Digital Currencies Facilitate Financial Crime
The worst financial fraud in history was recently uncovered. A man by the name of Sam Bankman-Fried was running, essentially, a cryptocurrency “Ponzi” scheme, and it resulted in $32,000,000,000 in losses. That’s a lot of money, and it was the digitalization of currency that made that loss possible.
Financial crime is more rampant than ever owing to the technological redefinition of currency, as well as bureaucratic decentralization and lack of oversight. The crux of the issue is, increased oversight will almost certainly increase actual crime while making the perpetuation of that crime less visible, as it will certainly happen under bureaucratic auspices.
This is a sticky issue for sure. Further complicating things, cryptocurrency is also a financial option that makes it possible for those who weren’t born into wealth to generate it through tech-savvy. Banks are no longer the sole arbiter of modern finance. That’s the thing with tech: it provides an advantage, and then new problems develop even as old ones are overcome.
Financial crime is here to stay, but certain vulnerabilities are being patched with additional tech solutions that use modern innovation to catch and expose varying types of financial fraud. Here we’ll briefly explore a few common types of modern financial crime, and how to counter them.
Identity Theft Often Involves Anomalies
Many times when it comes to identity theft, anomalous purchases in different geographical locations reveal identity theft of one variety or another is going on. Software facilitating fraud monitoring analytics can help justice agencies identify where illegal activity is taking place, and use that information to figure out who the fraudster is.
Embezzlement Thrives on Bureaucracy and Plausible Deniability
Bureaucracy makes it easy for financial theft to slip between the operational cracks of a given company. Plausible deniability allows such theft to go unchecked. However, more strict policies pertaining to asset use can help reduce such losses.
Technology can make every transaction visible down to the penny, and data entered into a given blockchain can’t be altered, destroying associated alibis that rest on plausible deniability.
Insurance Fraud – Surveillance and Collateral IoT Solutions
Insurance fraud is rampant today. You’ve likely seen some examples of this. A car slams on the brakes in front of you for no reason so they can force an insurance payout. Your premiums jump, they get a check, and except for the thief, everybody loses.
Well, modern surveillance can help fix that issue, as can IoT recording through smart cars and smartphones. For police vehicles, recording equipment is more miniaturized and manageable than it’s ever been. Also, non-police can install “dash cams” which catch instances of insurance fraud.

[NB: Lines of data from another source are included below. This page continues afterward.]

Values estimated by a neural network:

ZrO$_{2}$ covered by largely disordered Y$_{3}$Rh | ML-r²SCAN (remark: a learned potential made the glass; this method failed a lab check) | effective work function 3.51 eV
ZrO$_{2}$ covered by MoTi | ML-r²SCAN (remark: a learned potential made the glass; this method failed a lab check) | effective work function 3.85 eV
Al$_{2}$O$_{3}$ covered by CdNi | ML-r²SCAN (remark: a learned potential made the glass; this method failed a lab check) | effective work function 3.88 eV
SiO$_{2}$ covered by CdTi | ML-r²SCAN (remark: a learned potential made the glass; this method failed a lab check) | effective work function 3.74 eV
W3Sr on amorphous HfO2 | ML-r²SCAN (remark: a learned potential made the glass; this method failed a lab check) | effective work function 3.26 eV
Pt3Fe on amorphous ZrO2 with 4.5 O/nm² between them | ML-r²SCAN (remark: a learned potential made the glass; this method failed a lab check) | effective work function 5.61 eV
ZrO$_{2}$ covered by GaTa, with 7 O/nm² at the interface | ML-r²SCAN (remark: a learned potential made the glass; this method failed a lab check) | effective work function 4.32 eV
HfSiO$_{4}$ covered by largely disordered Sc$_{3}$Ni, with 7 O/nm² at the interface | ML-r²SCAN (remark: a learned potential made the glass; this method failed a lab check) | effective work function 3.63 eV
ZrO$_{2}$ covered by Co$_{3}$Mo, with 7 O/nm² at the interface | ML-r²SCAN (remark: a learned potential made the glass; this method failed a lab check) | effective work function 4.93 eV
Al$_{2}$O$_{3}$ covered by crystalline Ta$_{3}$HfC$_{4}$, with 4.5 O/nm² at the interface | ML-r²SCAN (remark: a learned potential made the glass; this method failed a lab check) | effective work function 4.03 eV
AuRe on amorphous HfSiO4 with 2 O/nm² between them | ML-r²SCAN (remark: a learned potential made the glass; this method failed a lab check) | effective work function 5.23 eV
Hf3Y on amorphous ZrO2 with 4.5 O/nm² between them | ML-r²SCAN (remark: a learned potential made the glass; this method failed a lab check) | effective work function 3.51 eV
crystalline Ta3V on amorphous Al2O3 with 4.5 O/nm² between them | ML-r²SCAN (remark: a learned potential made the glass; this method failed a lab check) | effective work function 4.09 eV
Al$_{2}$O$_{3}$ covered by crystalline Mo$_{3}$Ti | ML-r²SCAN (remark: a learned potential made the glass; this method failed a lab check) | effective work function 4.15 eV
BeTa on amorphous HfO2 | ML-r²SCAN (remark: a learned potential made the glass; this method failed a lab check) | effective work function 3.68 eV
HfO$_{2}$ covered by TaY, with 4.5 O/nm² at the interface | ML-r²SCAN (remark: a learned potential made the glass; this method failed a lab check) | effective work function 3.34 eV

{"formula": "Be₆Zn₃Si₃As₃P₇", "sg": "I2₁2₁2₁, No. 24", "case": "(110) surface plane", "xc": "ML-r²SCAN+rVV10", "specific surface energy [J/m^2]": 1.2}
{"formula": "non-crystalline Ge₀.₅₄Sn₀.₂₆Sr₀.₂O₁.₈", "xc": "ML-r²SCAN+rVV10", "remark": "a learned potential made the glass", "density (d) [g/cm³]": 4.9}
{"formula": "crystalline Pt₃Nb/a-HfO₂ gate stack", "xc": "ML-r2SCAN meta-GGA", "remark": "a learned potential made the glass", "unrelaxed work of separation [J/m^2]": 3.0}
{"formula": "Cu₄CdZnP₁₆", "sg": "P1̄, No. 2", "case": "temperature: 300", "xc": "ML-r²SCAN+rVV10", "average LTC at 300 K excluding isotope scattering, from r2SCAN Boltzmann transport calculations [W/mK]": 1.2}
# Properties predicted by machine learning (not first-principles results)

Compound, Method, Remark, Electron barrier from the first layer into the second [eV]
GaAs/Al0.8125Ga0.1875As0.4375Sb0.5625 on GaSb(001), ML-HSE06+SOC, this method failed a lab check, 0.94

Overcoming Pernicious Financial Crime
Financial crime is a big issue in the modern world, and it is here to stay. However, digital innovations which make some financial crimes more attractive to thieves are simultaneously being offset by new trends in software design that can catch such underhanded financial theft.
Law enforcement agencies need to be on the cutting edge of modern tech in order to properly address this new era in technological crime. Quite a bit of theft today happens digitally, and it’s happening in different ways. The best way to answer this harsh new reality is continuously updated the tech profile of your precinct as possible.